- _What is required_
Select the lines below containing the word "unstable".

[Collected data entries]
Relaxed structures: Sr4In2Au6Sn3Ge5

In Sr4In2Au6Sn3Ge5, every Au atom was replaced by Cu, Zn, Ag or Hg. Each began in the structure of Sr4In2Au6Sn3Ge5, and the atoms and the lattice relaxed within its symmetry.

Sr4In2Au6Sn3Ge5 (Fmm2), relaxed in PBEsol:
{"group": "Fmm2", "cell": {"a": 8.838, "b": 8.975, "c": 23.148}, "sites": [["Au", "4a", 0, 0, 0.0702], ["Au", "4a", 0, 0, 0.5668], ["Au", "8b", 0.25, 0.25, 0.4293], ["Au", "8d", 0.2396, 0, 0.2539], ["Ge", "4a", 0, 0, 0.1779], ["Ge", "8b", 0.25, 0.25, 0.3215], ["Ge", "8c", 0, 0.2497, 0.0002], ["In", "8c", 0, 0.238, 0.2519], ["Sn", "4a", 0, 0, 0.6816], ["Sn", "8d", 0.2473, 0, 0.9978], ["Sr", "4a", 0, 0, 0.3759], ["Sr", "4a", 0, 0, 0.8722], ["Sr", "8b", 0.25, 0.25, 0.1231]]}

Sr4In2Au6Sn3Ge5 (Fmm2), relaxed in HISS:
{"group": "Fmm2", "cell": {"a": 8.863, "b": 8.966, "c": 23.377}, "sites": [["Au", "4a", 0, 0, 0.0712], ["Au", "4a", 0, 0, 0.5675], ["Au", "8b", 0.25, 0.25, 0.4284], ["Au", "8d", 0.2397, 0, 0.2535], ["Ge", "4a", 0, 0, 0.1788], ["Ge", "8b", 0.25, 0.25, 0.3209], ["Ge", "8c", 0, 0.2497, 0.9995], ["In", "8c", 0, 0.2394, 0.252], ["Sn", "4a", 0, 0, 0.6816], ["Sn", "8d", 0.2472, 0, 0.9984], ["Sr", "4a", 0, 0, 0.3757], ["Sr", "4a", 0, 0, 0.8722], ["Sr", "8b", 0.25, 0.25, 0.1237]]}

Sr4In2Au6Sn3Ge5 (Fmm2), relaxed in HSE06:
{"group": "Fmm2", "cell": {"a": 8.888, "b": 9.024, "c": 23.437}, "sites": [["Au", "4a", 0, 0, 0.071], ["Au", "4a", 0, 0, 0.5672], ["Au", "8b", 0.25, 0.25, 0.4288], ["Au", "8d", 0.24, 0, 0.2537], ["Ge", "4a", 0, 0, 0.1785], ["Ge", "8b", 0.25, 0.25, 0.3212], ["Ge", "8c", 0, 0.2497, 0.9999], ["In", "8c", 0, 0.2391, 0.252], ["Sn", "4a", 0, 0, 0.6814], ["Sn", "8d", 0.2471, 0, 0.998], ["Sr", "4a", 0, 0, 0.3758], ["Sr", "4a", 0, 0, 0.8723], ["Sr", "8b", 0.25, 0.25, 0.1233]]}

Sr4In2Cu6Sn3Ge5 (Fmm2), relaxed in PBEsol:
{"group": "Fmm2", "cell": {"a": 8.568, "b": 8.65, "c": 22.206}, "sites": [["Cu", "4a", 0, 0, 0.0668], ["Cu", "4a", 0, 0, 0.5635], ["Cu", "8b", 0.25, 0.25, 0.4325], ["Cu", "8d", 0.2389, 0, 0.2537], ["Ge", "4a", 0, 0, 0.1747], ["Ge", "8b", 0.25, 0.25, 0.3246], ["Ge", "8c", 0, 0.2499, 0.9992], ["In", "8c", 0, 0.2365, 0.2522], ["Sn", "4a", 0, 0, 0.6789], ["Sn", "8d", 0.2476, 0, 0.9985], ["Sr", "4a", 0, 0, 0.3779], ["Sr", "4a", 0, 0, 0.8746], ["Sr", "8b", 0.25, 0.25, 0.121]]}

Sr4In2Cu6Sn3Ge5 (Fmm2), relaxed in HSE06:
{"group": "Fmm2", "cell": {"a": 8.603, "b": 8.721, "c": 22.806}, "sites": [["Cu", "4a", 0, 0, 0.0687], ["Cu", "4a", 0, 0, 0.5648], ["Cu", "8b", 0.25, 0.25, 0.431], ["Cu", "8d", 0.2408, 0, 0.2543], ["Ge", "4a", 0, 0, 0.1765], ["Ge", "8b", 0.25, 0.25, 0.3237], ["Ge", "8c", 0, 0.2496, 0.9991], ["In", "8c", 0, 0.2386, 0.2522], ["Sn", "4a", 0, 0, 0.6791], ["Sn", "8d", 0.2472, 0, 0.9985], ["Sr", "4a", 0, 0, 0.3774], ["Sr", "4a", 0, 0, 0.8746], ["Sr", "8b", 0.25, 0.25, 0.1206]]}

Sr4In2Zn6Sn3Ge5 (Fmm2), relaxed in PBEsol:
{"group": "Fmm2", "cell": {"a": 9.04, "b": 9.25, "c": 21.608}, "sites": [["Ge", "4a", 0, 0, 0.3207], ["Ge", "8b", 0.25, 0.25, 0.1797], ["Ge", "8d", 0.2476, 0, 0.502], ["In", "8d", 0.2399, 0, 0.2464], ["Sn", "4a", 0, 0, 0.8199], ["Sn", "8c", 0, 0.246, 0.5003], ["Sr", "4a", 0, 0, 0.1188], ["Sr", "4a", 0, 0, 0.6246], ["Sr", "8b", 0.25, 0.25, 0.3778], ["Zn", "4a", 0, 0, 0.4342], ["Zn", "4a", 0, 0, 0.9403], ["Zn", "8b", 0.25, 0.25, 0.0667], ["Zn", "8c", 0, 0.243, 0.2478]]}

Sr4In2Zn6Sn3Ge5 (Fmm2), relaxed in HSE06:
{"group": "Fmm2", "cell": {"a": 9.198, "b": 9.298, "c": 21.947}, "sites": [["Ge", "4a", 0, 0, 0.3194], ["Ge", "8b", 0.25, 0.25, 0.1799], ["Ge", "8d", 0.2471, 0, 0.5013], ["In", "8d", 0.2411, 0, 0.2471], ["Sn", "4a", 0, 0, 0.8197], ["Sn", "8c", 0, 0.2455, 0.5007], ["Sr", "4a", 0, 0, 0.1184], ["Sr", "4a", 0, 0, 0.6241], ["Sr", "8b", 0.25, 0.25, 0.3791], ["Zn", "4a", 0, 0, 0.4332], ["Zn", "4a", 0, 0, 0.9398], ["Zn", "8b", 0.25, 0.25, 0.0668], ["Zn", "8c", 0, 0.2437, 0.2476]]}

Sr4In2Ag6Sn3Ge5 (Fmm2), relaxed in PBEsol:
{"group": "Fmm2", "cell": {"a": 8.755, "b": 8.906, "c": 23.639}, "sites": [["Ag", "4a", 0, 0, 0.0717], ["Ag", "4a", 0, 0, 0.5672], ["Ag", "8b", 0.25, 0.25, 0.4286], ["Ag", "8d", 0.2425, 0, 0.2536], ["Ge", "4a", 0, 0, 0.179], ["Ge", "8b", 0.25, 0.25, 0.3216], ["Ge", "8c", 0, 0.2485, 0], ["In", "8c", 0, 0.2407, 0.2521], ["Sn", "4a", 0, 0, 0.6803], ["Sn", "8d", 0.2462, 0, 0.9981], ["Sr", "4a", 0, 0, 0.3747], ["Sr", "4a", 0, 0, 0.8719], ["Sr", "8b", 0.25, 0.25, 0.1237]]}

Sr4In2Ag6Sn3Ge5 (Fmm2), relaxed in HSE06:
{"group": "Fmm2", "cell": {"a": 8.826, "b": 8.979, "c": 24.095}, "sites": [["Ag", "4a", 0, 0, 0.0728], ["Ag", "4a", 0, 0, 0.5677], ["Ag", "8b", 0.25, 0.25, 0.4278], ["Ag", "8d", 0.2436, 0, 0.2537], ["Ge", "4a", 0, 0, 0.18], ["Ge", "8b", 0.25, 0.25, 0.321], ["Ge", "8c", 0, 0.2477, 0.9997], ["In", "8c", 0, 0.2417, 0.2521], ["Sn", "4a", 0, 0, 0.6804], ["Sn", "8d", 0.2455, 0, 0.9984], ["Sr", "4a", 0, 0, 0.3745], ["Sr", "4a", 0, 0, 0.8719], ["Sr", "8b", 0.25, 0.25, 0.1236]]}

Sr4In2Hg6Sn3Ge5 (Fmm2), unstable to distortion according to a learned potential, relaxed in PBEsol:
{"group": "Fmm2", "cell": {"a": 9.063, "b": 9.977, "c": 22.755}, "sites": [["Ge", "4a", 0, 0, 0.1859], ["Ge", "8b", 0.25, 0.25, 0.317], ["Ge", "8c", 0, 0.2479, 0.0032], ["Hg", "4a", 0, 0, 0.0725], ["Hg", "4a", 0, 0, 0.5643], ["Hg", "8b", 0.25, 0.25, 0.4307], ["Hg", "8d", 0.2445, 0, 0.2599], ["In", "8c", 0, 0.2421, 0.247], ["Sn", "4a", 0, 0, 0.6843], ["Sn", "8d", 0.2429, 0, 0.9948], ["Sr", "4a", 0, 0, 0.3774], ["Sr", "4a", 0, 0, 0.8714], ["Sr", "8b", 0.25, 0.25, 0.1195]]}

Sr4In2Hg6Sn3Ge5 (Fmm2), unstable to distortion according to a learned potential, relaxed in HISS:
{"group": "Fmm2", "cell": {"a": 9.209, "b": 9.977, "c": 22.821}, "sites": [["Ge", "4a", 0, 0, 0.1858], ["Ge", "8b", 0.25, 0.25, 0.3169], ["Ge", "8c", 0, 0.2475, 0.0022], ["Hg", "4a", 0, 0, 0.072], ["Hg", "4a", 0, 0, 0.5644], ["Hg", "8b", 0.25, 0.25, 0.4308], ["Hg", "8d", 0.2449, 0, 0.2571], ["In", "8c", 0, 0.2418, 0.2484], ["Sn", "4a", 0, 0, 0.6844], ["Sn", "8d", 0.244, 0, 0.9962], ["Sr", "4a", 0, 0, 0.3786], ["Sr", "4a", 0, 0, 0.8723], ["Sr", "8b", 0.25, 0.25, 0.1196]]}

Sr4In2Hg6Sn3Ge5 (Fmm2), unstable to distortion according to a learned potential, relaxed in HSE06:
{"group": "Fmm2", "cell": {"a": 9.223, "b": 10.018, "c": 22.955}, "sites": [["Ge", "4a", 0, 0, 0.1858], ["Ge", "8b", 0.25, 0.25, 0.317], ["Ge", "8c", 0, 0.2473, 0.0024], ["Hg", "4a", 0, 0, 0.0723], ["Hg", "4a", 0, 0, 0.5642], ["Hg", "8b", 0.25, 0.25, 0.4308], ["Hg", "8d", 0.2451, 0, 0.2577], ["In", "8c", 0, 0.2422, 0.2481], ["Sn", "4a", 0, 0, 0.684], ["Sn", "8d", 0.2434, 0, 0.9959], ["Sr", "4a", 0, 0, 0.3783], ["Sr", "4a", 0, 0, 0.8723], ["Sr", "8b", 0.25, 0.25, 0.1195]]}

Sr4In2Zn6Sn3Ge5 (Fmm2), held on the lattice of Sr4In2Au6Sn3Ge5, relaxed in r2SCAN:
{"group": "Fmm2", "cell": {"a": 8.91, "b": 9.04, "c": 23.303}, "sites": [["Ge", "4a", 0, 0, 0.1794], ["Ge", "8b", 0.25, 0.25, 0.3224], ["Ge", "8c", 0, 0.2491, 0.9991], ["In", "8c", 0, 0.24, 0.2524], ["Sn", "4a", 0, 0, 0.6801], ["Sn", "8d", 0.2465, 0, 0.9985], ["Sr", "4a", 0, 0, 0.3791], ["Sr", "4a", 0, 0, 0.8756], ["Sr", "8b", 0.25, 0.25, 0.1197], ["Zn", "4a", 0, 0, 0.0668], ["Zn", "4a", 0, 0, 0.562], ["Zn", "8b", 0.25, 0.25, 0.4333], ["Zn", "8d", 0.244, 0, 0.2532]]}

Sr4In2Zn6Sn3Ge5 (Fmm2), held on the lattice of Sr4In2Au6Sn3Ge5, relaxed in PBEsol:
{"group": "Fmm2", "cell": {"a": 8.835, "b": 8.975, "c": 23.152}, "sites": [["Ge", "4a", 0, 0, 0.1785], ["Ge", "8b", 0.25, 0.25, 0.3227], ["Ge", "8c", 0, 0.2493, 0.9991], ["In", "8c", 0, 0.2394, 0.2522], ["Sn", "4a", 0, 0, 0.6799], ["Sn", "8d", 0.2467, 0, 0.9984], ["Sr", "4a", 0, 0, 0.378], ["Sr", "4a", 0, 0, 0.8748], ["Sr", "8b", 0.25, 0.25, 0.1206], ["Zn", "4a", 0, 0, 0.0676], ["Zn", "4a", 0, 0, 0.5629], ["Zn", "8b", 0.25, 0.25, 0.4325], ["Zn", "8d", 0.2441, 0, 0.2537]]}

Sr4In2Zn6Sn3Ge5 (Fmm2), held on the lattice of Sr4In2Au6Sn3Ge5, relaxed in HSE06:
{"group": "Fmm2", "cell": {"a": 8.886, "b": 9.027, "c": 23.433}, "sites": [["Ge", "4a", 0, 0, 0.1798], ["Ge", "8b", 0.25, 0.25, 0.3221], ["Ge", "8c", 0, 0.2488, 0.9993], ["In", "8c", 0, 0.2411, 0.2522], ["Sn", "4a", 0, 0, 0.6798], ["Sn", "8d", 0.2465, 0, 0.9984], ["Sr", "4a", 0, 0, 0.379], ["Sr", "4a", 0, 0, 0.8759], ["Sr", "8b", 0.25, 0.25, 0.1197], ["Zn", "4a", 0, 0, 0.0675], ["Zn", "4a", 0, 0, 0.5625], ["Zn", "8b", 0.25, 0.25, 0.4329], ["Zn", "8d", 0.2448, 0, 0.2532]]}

* * *

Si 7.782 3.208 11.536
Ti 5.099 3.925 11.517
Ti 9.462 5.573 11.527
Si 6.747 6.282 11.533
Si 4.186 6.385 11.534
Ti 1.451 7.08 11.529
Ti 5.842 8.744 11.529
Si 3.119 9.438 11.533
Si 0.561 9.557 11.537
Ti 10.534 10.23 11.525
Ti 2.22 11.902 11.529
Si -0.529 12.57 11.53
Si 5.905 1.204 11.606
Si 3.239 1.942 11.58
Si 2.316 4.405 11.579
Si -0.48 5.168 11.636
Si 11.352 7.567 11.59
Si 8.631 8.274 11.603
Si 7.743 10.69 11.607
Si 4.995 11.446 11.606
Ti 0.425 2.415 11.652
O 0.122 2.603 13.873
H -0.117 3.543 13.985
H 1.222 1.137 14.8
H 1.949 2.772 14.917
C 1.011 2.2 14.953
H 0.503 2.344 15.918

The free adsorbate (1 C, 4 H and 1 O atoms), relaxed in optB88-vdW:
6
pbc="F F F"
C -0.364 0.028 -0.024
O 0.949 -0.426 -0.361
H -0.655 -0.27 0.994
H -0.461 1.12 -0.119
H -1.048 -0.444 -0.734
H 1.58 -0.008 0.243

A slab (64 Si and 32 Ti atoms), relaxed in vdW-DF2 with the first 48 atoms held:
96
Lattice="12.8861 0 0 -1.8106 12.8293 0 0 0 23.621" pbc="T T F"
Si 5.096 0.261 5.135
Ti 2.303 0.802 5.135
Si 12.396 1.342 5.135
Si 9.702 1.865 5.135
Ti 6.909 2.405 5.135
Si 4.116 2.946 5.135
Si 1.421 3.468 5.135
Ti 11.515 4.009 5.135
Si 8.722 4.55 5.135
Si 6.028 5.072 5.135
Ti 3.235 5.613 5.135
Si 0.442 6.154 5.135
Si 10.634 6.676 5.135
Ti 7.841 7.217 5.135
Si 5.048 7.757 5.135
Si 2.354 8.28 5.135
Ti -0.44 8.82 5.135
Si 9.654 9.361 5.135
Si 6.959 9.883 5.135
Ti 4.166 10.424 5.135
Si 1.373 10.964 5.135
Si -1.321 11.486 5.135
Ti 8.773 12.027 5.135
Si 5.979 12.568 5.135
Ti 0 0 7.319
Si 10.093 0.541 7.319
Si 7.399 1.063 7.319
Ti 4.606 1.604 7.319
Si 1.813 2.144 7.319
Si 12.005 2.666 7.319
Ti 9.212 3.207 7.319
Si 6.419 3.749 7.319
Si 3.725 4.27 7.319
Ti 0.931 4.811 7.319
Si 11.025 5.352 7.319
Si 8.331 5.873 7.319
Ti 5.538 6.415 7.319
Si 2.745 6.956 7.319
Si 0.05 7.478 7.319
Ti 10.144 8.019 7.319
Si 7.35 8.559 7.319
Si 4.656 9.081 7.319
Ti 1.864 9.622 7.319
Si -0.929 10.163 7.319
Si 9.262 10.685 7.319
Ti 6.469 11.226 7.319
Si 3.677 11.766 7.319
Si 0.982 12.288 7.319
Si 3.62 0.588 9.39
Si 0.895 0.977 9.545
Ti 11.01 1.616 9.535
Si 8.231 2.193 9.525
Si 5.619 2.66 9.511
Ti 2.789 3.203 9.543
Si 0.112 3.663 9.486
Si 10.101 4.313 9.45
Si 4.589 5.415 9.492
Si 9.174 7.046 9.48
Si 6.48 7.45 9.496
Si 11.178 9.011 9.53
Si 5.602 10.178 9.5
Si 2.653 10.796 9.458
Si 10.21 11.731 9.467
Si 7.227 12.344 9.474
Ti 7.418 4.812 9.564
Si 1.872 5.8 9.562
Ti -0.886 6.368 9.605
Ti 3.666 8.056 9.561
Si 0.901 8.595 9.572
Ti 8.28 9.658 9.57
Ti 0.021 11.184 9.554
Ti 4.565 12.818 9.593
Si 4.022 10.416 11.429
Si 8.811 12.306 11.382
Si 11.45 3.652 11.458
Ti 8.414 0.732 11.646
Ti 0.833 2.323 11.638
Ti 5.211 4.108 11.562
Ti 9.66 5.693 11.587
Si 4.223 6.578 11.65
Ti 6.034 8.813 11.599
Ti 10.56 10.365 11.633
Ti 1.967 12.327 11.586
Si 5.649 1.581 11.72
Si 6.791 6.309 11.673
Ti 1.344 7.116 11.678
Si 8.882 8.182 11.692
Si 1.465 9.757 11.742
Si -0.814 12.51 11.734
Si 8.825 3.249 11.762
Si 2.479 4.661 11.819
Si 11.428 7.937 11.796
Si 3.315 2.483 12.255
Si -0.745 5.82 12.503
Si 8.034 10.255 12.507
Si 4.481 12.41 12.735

--

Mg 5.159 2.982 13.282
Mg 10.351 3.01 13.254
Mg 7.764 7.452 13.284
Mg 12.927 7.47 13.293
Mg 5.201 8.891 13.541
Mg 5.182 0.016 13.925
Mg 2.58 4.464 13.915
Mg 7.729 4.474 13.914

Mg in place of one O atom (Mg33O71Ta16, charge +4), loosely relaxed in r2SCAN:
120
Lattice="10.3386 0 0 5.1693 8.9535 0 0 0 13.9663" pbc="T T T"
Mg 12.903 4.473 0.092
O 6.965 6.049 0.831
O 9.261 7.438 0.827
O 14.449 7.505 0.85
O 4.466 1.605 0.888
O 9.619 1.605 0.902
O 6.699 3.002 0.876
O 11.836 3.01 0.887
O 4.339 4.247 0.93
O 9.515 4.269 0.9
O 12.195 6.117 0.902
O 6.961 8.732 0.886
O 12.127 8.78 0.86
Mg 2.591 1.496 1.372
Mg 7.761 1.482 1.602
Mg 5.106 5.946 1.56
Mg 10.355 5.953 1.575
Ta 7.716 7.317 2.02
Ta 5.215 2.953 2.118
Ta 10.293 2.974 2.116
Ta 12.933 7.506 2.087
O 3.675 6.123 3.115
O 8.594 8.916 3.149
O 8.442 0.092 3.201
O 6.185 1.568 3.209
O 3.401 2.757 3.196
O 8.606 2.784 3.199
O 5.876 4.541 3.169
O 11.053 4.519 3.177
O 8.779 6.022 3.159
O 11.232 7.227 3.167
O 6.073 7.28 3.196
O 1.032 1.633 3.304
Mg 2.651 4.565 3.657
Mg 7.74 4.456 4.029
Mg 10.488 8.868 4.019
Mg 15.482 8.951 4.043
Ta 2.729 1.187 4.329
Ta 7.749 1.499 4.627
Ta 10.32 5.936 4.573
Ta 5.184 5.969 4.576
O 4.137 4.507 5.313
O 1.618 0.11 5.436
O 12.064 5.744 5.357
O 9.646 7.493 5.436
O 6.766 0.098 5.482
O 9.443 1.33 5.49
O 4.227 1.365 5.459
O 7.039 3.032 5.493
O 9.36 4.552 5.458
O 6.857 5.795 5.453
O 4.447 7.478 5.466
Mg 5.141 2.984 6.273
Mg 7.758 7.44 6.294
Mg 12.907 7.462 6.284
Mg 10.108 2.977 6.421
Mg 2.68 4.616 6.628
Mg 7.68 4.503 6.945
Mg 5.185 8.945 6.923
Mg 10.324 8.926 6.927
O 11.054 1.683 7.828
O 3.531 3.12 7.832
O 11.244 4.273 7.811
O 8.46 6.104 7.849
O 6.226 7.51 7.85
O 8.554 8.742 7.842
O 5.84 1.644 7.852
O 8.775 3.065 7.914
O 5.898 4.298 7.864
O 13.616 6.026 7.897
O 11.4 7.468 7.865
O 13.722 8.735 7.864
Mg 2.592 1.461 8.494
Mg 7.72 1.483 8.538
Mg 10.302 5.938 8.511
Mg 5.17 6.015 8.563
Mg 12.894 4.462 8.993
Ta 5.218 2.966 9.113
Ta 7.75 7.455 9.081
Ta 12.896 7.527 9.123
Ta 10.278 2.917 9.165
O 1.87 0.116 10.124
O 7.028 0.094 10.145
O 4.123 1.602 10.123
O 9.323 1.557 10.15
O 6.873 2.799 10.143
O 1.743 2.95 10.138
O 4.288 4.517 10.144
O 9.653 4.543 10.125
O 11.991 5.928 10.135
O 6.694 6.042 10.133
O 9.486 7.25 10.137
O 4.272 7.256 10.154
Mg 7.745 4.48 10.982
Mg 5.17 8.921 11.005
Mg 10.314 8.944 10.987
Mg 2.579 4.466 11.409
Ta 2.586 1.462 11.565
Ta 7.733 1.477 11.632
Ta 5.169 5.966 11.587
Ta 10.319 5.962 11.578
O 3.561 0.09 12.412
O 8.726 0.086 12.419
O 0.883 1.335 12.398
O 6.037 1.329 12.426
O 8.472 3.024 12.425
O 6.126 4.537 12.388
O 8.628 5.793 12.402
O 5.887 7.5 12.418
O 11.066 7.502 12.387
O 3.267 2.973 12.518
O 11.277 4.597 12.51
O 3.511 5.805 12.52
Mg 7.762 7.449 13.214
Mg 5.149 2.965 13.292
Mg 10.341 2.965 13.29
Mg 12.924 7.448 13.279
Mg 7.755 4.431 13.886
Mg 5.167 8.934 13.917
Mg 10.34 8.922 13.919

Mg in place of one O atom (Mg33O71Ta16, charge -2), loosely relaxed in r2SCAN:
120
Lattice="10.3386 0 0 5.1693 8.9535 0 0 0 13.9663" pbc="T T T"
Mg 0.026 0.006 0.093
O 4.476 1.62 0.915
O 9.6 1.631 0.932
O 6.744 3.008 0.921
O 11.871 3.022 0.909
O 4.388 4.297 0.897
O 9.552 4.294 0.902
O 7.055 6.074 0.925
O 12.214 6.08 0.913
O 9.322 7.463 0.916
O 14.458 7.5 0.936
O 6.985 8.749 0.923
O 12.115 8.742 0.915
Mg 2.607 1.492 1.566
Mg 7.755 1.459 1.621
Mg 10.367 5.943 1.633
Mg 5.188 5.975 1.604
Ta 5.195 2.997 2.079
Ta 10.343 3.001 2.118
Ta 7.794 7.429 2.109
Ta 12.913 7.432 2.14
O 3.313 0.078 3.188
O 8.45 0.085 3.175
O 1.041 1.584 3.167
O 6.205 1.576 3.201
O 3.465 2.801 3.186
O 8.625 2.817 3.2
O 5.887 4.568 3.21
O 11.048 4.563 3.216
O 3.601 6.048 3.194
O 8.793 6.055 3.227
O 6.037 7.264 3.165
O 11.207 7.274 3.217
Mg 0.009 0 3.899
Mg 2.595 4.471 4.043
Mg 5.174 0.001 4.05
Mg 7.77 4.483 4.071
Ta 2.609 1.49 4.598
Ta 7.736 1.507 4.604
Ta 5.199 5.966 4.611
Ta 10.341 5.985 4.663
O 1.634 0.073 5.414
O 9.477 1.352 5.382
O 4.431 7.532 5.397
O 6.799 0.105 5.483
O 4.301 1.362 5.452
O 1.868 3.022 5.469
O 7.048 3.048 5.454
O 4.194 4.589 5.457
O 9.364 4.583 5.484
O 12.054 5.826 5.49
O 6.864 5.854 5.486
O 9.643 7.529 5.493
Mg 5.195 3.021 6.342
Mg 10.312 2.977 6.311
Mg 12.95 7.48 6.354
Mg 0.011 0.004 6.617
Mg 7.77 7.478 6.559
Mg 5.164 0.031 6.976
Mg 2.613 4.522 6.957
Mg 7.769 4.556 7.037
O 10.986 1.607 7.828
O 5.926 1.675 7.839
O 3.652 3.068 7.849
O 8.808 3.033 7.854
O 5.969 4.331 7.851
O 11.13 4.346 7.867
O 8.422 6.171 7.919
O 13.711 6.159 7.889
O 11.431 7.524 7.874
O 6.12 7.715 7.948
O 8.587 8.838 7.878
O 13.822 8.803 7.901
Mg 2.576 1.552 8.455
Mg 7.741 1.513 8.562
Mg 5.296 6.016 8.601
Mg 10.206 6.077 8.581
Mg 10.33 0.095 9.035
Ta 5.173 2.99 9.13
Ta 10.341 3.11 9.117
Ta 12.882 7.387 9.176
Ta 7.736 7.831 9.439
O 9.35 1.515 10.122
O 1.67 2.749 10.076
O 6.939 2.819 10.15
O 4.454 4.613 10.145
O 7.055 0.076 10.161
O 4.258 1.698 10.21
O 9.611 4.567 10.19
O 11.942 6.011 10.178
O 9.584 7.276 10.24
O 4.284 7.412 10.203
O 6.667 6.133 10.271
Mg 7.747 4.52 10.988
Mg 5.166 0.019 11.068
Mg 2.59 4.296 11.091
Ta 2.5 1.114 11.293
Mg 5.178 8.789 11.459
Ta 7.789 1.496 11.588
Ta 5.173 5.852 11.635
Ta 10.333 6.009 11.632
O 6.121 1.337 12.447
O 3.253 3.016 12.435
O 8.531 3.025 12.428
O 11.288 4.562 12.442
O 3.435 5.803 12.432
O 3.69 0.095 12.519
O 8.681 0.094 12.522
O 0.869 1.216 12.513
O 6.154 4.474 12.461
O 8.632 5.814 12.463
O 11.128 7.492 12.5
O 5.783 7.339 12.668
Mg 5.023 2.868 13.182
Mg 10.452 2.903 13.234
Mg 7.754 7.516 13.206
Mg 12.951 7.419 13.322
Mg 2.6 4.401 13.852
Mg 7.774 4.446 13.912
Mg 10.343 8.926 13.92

- _Problem solution_
Sr4In2Hg6Sn3Ge5 (Fmm2), unstable to distortion according to a learned potential, relaxed in PBEsol:
Sr4In2Hg6Sn3Ge5 (Fmm2), unstable to distortion according to a learned potential, relaxed in HISS:
Sr4In2Hg6Sn3Ge5 (Fmm2), unstable to distortion according to a learned potential, relaxed in HSE06:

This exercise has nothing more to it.